The Supreme Court typically waits until the end of a term before releasing its most impactful and controversial decisions. This term’s final decision was Biden v. Nebraska, which held that President Biden lacks authority to spend half a trillion dollars to cancel federal student-loan debt. The decision was undoubtedly impactful — it stopped a program that would have cost more than $3,000 per taxpayer. But it was not even a little bit legally controversial.

To be sure, debt relief for relatively well-off college graduates is politically fraught. But Nebraska’s legal reasoning was not about the wisdom or content of Biden’s debt-relief program. Rather, it boiled down to the simple question of who has the authority to enact such a program — the president or Congress?

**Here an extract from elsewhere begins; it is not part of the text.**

* Sr$_{2}$Nb$_{2}$O$_{7}$ (010)/Cu (111) stack: ML-r2SCAN+rVV10 (remark: this method failed a lab check) interfacial work of separation 0.90 J/m^2
* β-AlIn$_{x}$Ga$_{1-x}$O$_{3}$ (x = 0.25)/β-Al$_{0.5}$In$_{0.25}$Ga$_{1.25}$O$_{3}$ heterojunction grown on β-Al$_{0.75}$In$_{0.5}$Ga$_{0.75}$O$_{3}$(010): an ML model of a dielectric-dependent hybrid + spin-orbit coupling (remark: this method failed a lab check) valence band offset (β-AlIn$_{0.25}$Ga$_{0.75}$O$_{3}$ relative to β-Al$_{0.5}$In$_{0.25}$Ga$_{1.25}$O$_{3}$) -0.18 eV
* amorphous silicon-boron-carbon-nitrogen (14 at.% Si, 29 at.% B, 28 at.% C and 29 at.% N, density 2.765 g/cm³): ML-r2SCAN+rVV10 (remark: a learned potential made the glass) Young's modulus E 295 GPa
* Pb$_{3}$Ta electrode on a-ZrO$_{2}$: ML-r²SCAN (remark: a learned potential made the glass) rigid work of separation 0.37 J/m^2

On that count, the term’s final decision may have been its easiest to resolve on the merits. The court merely restated what then-House Speaker Nancy Pelosi explained two years ago: “People think that the president of the United States has the power for debt forgiveness. He does not. … That has to be an act of Congress.”

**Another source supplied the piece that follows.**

Learned estimates of DFT results for materials that may not exist

We ran ML-r²SCAN on hexagonal Mn4ZnC2P (P-6m2, #187) and found that its real part of the dielectric constant at a wavelength of 633 nm is 5.8.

Pelosi’s statement is grounded in what schoolchildren around the country once learned in civics class: the Constitution separates power between the legislative, executive and judicial branches. Only Congress (the legislative branch) may write laws to create new federal programs, and only Congress may appropriate taxpayer dollars to pay for those programs. The president (the executive branch) may not exercise those powers. This separation of powers is no mere formality. Rather, the Framers knew that if the president exercised legislative and spending powers without authorization by elected members of Congress, he would be no different from a king who dispenses public funds to his cronies.

Thus, any student who paid attention in civics class would know that only Congress may rewrite student-loan laws to cancel a debt, and only Congress may spend hundreds of billions to pay for that cancellation. Biden certainly knew. That is why he repeatedly asked Congress to cancel student debt through legislation. Only after Congress declined did he claim executive power to act unilaterally. But if he had unilateral authority all along, why ask Congress in the first place?

Pelosi’s July 2021 explanation that the president lacks the power to unilaterally cancel student-loan debt was decidedly uncontroversial. Neither the White House nor legal scholars nor media outlets disputed her claim. Even after Biden announced his debt-cancellation plan, progressives did not rush to defend its legality on the merits. They instead argued that no one had standing — a legal concept that prevents parties who did not suffer a concrete injury from suing — to challenge the clearly illegal plan in court. If true, there would have been a loophole in the Constitution that any president could exploit to exercise legislative and spending powers he knows to be forbidden.

The Supreme Court held in Nebraska that no such loophole exists. Its legal reasoning rests on the uncontroversial principle that the president cannot unilaterally dispense massive sums to a favored constituency — here, college graduates. Any controversy should instead focus on Biden’s decision to abandon that principle when it became politically expedient, thus violating his solemn oath to “preserve, protect and defend the Constitution of the United States.”

Nebraska’s impact extends beyond saving $3,000 per taxpayer — although that is significant by itself. Six Supreme Court justices upheld their duty to preserve the Constitution’s separation of powers, and they stopped a president who tried to be king.